Posted to user@spark.apache.org by Gavin Ray <ra...@gmail.com> on 2022/05/19 01:21:22 UTC

[SQL] Why does a small two-source JDBC query take ~150-200ms with all optimizations (AQE, CBO, pushdown, Kryo, unsafe) enabled? (v3.4.0-SNAPSHOT)

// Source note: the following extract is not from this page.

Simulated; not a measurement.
{"formula": "Ba4MgAu3", "space_group": "Pmm2", "property": "electric field gradients and quadrupole couplings", "method": {"name": "r²SCAN", "program": "dft", "known_error": "In our tests on 74 crystals, 83 quadrupole couplings of various elements lay typically 10% from the measured ones, and within 25% four times in five, though small ones can be far off."}, "notes": ["The gradients are for atoms at rest. Vzz is the tensor's principal value of largest size. A coupling is the size of eQVzz/h, for the isotope's tabulated quadrupole moment Q (Stone, IAEA, INDC(NDS)-0833, 2021). A site's number counts its element's sites in the structure's order. The gradients are calculated with harder PAW data than usual, which can change the gradients at elements other than Au by about a tenth.", "Spin–orbit coupling is left out, which can move the gradients at and beside Au. In our tests it moved some heavy elements' by next to nothing, and Bi's in Bi₂Se₃ by over half."], "caution": "Some of these results are doubtful; see the notes after them.", "structure": {"cell": {"a": 4.634, "b": 4.89, "c": 12.742}, "sites": [["Ba", "1a", 0, 0, 0], ["Ba", "1b", 0, 0.5, 0.2528], ["Ba", "1c", 0.5, 0, 0.4704], ["Ba", "1d", 0.5, 0.5, 0.7747], ["Mg", "1a", 0, 0, 0.6788], ["Au", "1b", 0, 0.5, 0.5685], ["Au", "1c", 0.5, 0, 0.2015], ["Au", "1d", 0.5, 0.5, 0.0509]], "relaxed_in": "r²SCAN", "starting_structure": "a calculated one from the Alexandria database"}, "values": {"sites": {"Ba1": {"Vzz_1e21_V_per_m2": 5.95, "asymmetry": 0.49, "isotope": "137Ba", "quadrupole_coupling_size_MHz": 34.0, "highest_NQR_line_MHz": 17.6}, "Ba2": {"Vzz_1e21_V_per_m2": 5.39, "asymmetry": 0.56, "isotope": "137Ba", "quadrupole_coupling_size_MHz": 30.7, "highest_NQR_line_MHz": 16.2}, "Ba3": {"Vzz_1e21_V_per_m2": 0.59, "asymmetry": 0.27, "isotope": "137Ba", "quadrupole_coupling_size_MHz": 3.36, "highest_NQR_line_MHz": 1.7}, "Ba4": {"Vzz_1e21_V_per_m2": -1.72, "asymmetry": 0.41, "isotope": "137Ba", "quadrupole_coupling_size_MHz": 9.79, "highest_NQR_line_MHz": 5.03}, "Mg": {"Vzz_1e21_V_per_m2": 1.3, "asymmetry": 0.55, "isotope": "25Mg", "quadrupole_coupling_size_MHz": 6.26, "highest_NQR_line_MHz": 1.78}}}, "ground_state": {"method": "r²SCAN", "program": "dft", "energy_above_hull_meV_per_atom": 46, "magnetic_order": "none"}, "notes_on_the_results": {"notes": ["By Löwdin's projections, Au1's d orbitals hold 9.75 electrons, and dxy + dx²−y² − (dxz + dyz)/2 − dz² is −0.01, with z along the axis of Vzz; Au2's d orbitals hold 9.72 electrons, and dxy + dx²−y² − (dxz + dyz)/2 − dz² is 0.00, with z along the axis of Vzz; Au3's d orbitals hold 9.73 electrons, and dxy + dx²−y² − (dxz + dyz)/2 − dz² is +0.01, with z along the axis of Vzz. These counts move charge from anions to cations, so they compare only between sites with like neighbours, and to about 0.03 electron. A positive imbalance makes Vzz more positive, but uneven p orbitals, which aren't counted, often outweigh it.", "At Ba1, Ba2, Ba3, Ba4 and Mg, a coarser mesh of k-points may change the gradient by up to a quarter, or by 0.04 × 10²¹ V/m² where it is small."]}, "run_times": {"this_property": ["r²SCAN single point with electric field gradients, 2 runs (8 atoms, 800 eV cutoff): 68 s (660 k-points) and 2.3 min (1,400 k-points) on 16 vCPUs (AMD EPYC).", "r²SCAN single point (8 atoms, 324 k-points): 55 s on 4 vCPUs (AMD EPYC).", "Together these used 59 vCPU-minutes."]}}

I did some basic testing of multi-source queries with the most recent Spark:
https://github.com/GavinRay97/spark-playground/blob/44a756acaee676a9b0c128466e4ab231a7df8d46/src/main/scala/Application.scala#L46-L115

The output of "spark.time()" surprised me:

SELECT p.id, p.name, t.id, t.title
FROM db1.public.person p
JOIN db2.public.todos t
ON p.id = t.person_id
WHERE p.id = 1

+---+----+---+------+
| id|name| id| title|
+---+----+---+------+
|  1| Bob|  1|Todo 1|
|  1| Bob|  2|Todo 2|
+---+----+---+------+
Time taken: 168 ms

SELECT p.id, p.name, t.id, t.title
FROM db1.public.person p
JOIN db2.public.todos t
ON p.id = t.person_id
WHERE p.id = 2
LIMIT 1

+---+-----+---+------+
| id| name| id| title|
+---+-----+---+------+
|  2|Alice|  3|Todo 3|
+---+-----+---+------+
Time taken: 228 ms


Calcite and Teiid manage to do this on the order of 5-50ms for basic
queries,
so I'm curious about the technical specifics on why Spark appears to be so
much slower here?